» PROBLEM REQUIREMENTS:
For the material below, output exactly the span from the line with "Hf<sub>2</sub>Ti<sub>2</sub>CN<sub>3</sub> (space group" to the line with "ordered PdGe<sub>0.5</sub>Si<sub>0.5</sub> (space", including both, and nothing besides.

» RECORDS SUPPLIED:
First-principles data

TiTaC2 (space group R-3m), neutral N interstitial, 28-atom cell | DFT-PBEsol | density of states within about 0.4 eV of the Fermi energy 0.278 states/eV per atom
ScAlP<sub>2</sub> (11-20) (space group P3m1, trigonal), d<sub>slab</sub> = 4.0 Å | PET-OMat-S (machine-learned potential) | surface energy γ 0.7 J/m²
ordered Mg<sub>0.25</sub>Zn<sub>0.75</sub>O (space group Pm, monoclinic) | DFT (r2SCAN) | atomic volume 12 Å^3/atom
Ga4AsPSb2 (space group Pm), neutral P-on-Ga antisite (site 1 of 4), 32-atom cell | r2SCAN+D4 | theoretical HOMO-LUMO gap 0.000 eV
ordered Sn<sub>0.25</sub>Si<sub>0.25</sub>Ge<sub>0.5</sub> (11-20) (space group R3m, rhombohedral), 4.1 Å film with H-terminated surfaces | WC | theoretical VBM–CBM gap 1.9 eV
Ca<sub>2</sub>TiMnO<sub>6</sub> (space group P4/mmm, tetragonal) | DFT-PBEsol | mass per unit volume 4.296 g/cm3 | average nearest-neighbor distance ⟨d<sub>NN</sub>⟩ 2.028 angstrom | a 5.327 angstrom | lattice parameter c 3.800 angstrom | average distance d<sub>avg</sub> from Ca to the 12 nearest atoms 2.671 angstrom
Cd3HgTe4 (space group Pm) | PBE0@PBE | theoretical largest eigenvalue gap in the neighborhood of the Fermi level 1.843 eV | theoretical HOMO-LUMO gap 1.843 eV [experimental value: Cd0.75Hg0.25Te (alloy, F-43m): optical gap = 1.15 eV (film, electrodeposited as x = 0.72, annealed at 300 C with Hg loss, optical absorption)]
ordered GeS<sub>0.5</sub>Se<sub>0.5</sub> (space group P2<sub>1</sub>/m, monoclinic), sheet, 2-layer slab | DFT-PBEsol | ionisation energy 4.9 eV [experimental value: GeS0.5Se0.5 (alloy, Pnma): ionisation energy = 5.6 eV (XPS)]
PtCu<sub>6</sub> (100) (space group C2/m, monoclinic), d<sub>slab</sub> = 4.3 Å | DFT-PBE | average nearest-neighbor distance ⟨d<sub>NN</sub>⟩ 2.509 angstrom | slab thickness d between the centres of the outermost atoms 3.474 angstrom | min. internuclear distance 2.483 angstrom
Y<sub>2</sub>TaNbO<sub>8</sub> (space group C2, monoclinic), P incorporated on the O sublattice (P<sub>O</sub>) (site 4 of 4), 1 in every 16 substituted | HSE06@PBE | theoretical HOMO-LUMO gap 1.232 eV | cell spin magnetic moment 1 μB | max. atomic spin moment m<sub>s</sub> 0.259 μB
Ga<sub>5</sub>AlP<sub>6</sub> (space group Pm, monoclinic) | PET-OMat-S (machine-learned potential) | atomic volume 21 Å^3/atom
RuNiSi<sub>2</sub> (001) (space group P2<sub>1</sub>, monoclinic), d<sub>slab</sub> = 9.1 Å | DFT-PBE | workfunction 4.4 eV
Cs<sub>4</sub>PF (100) (space group Pmn2<sub>1</sub>, orthorhombic), d<sub>slab</sub> = 5.7 Å | DFT-PBEsol | average nearest-neighbor distance ⟨d<sub>NN</sub>⟩ 2.856 angstrom | slab thickness d between the centres of the outermost atoms 4.128 angstrom | min. internuclear distance 2.672 angstrom
Ga<sub>2</sub>NP (11-20) (space group P3m1, trigonal), d<sub>slab</sub> = 3.5 Å | DFT-PBEsol | ionisation energy 5.5 eV
LiC<sub>6</sub> (10-10) (space group P6/mmm, hexagonal), d<sub>slab</sub> = 3.7 Å | DFT-PBE | average nearest-neighbor distance ⟨d<sub>NN</sub>⟩ 1.474 angstrom | slab thickness d between the centres of the outermost atoms 2.358 angstrom | min. internuclear distance 1.291 angstrom
Mo (space group Im-3m), (001) surface, 9.4 Å film | DFT-PBE (remark: doubtful: it includes the strain energy of another functional's geometry) | surface energy γ 3.2 J/m² [experimental value: Mo (Im-3m): mean surface energy = 1.96 J/m² (solid at melting point)]
InAlPSb (space group P3m1, trigonal) | PET-OMat-S (machine-learned potential) | shear modulus (VRH average) 21.01 GPa | Young's modulus E in the Hill approximation 55.05 GPa | elastic constant C<sub>11</sub> 70.96 GPa | elastic constant C<sub>12</sub> 31.32 GPa | elastic constant C<sub>13</sub> 33.95 GPa | elastic constant C<sub>33</sub> 101.5 GPa
TiWO4 (space group P-421m), (001) surface, 11.6 Å film | DFT (LDA) | electronic density of states at the Fermi level N(E<sub>F</sub>) 0.463 states/eV per atom
YSc<sub>3</sub>In<sub>2</sub>P<sub>6</sub> (space group C2/m, monoclinic) | DFT-PBEsol | mass per unit volume 4.471 g/cm3 | average nearest-neighbor distance ⟨d<sub>NN</sub>⟩ 2.665 angstrom | a 12.14 angstrom | unit-cell parameter b 5.407 angstrom | lattice parameter c 7.662 angstrom | β angle of the conventional unit cell 109.2 °
TaNbWSe<sub>2</sub>S<sub>4</sub> (space group Cm, monoclinic) | r2SCAN+D3(BJ)-ATM (remark: doubtful: the average over energy may be far from the value at the Fermi level itself, and can even change the other way) | density of states within about 0.4 eV of the Fermi energy 0.345 states/eV per atom
SrAuBi (space group P63/mmc), (11-20) surface, 7.3 Å film | DFT-PBE | surface energy γ 0.6 J/m²
Bi2O2ClBr (space group P21/m), sheet, 1 layer | PBE+D3(BJ) | formation enthalpy -1.3 eV per atom
Hf<sub>2</sub>Ti<sub>2</sub>CN<sub>3</sub> (space group Pmm2, orthorhombic), neutral Hf vacancy (V<sub>Hf</sub>) (site 1 of 2), supercell size: 32 atoms | DFT-PBE | average outward displacement of the defect's nearest neighbors 0.060 angstrom | largest host-atom relaxation distance 0.155 angstrom
TiRuO<sub>4</sub> (110) (space group I4<sub>1</sub>md, tetragonal), d<sub>slab</sub> = 9.3 Å | DFT-PBEsol | surface energy γ 1.3 J/m²
TaNb2Ru9 (space group P-3m1) | DFT-PBEsol | formation enthalpy -0.1 eV per atom
TiNbGeSi<sub>3</sub> (100) (space group C2, monoclinic), d<sub>slab</sub> = 8.4 Å | DFT (r2SCAN) (remark: doubtful: it includes the strain energy of another functional's geometry) | surface energy γ 1.9 J/m²
roquesite (CuInS<sub>2</sub>), (110) face, d<sub>slab</sub> = 9.7 Å | DFT-PBEsol | ionisation energy 5.1 eV [experimental value: CuInS2 (I-42d): ionisation energy = 5.05 eV]
Ta<sub>2</sub>WMo<sub>2</sub> (100) (space group C2/m, monoclinic), d<sub>slab</sub> = 13.0 Å | DFT (r2SCAN) | workfunction 4.0 eV
Lu<sub>2</sub>VAsO<sub>8</sub> (space group I-4m2, tetragonal) | DFT-PBE | formation enthalpy -2.6 eV per atom
ordered PdGe<sub>0.5</sub>Si<sub>0.5</sub> (space group Pmn2<sub>1</sub>, orthorhombic) | WC | density of states within about 0.2 eV of the Fermi energy 0.244 states/eV per atom
NaMnFeAs2 (space group Cmme) | DFT-PBE | net magnetic moment μ 0.7 μB per atom
YBiSSe2 (space group R3m), sheet, 1 layer | PBE+D3(BJ) | cleavage energy 0.4 J/m²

» RESPONSE BELOW:
Hf<sub>2</sub>Ti<sub>2</sub>CN<sub>3</sub> (space group Pmm2, orthorhombic), neutral Hf vacancy (V<sub>Hf</sub>) (site 1 of 2), supercell size: 32 atoms | DFT-PBE | average outward displacement of the defect's nearest neighbors 0.060 angstrom | largest host-atom relaxation distance 0.155 angstrom
TiRuO<sub>4</sub> (110) (space group I4<sub>1</sub>md, tetragonal), d<sub>slab</sub> = 9.3 Å | DFT-PBEsol | surface energy γ 1.3 J/m²
TaNb2Ru9 (space group P-3m1) | DFT-PBEsol | formation enthalpy -0.1 eV per atom
TiNbGeSi<sub>3</sub> (100) (space group C2, monoclinic), d<sub>slab</sub> = 8.4 Å | DFT (r2SCAN) (remark: doubtful: it includes the strain energy of another functional's geometry) | surface energy γ 1.9 J/m²
roquesite (CuInS<sub>2</sub>), (110) face, d<sub>slab</sub> = 9.7 Å | DFT-PBEsol | ionisation energy 5.1 eV [experimental value: CuInS2 (I-42d): ionisation energy = 5.05 eV]
Ta<sub>2</sub>WMo<sub>2</sub> (100) (space group C2/m, monoclinic), d<sub>slab</sub> = 13.0 Å | DFT (r2SCAN) | workfunction 4.0 eV
Lu<sub>2</sub>VAsO<sub>8</sub> (space group I-4m2, tetragonal) | DFT-PBE | formation enthalpy -2.6 eV per atom
ordered PdGe<sub>0.5</sub>Si<sub>0.5</sub> (space group Pmn2<sub>1</sub>, orthorhombic) | WC | density of states within about 0.2 eV of the Fermi energy 0.244 states/eV per atom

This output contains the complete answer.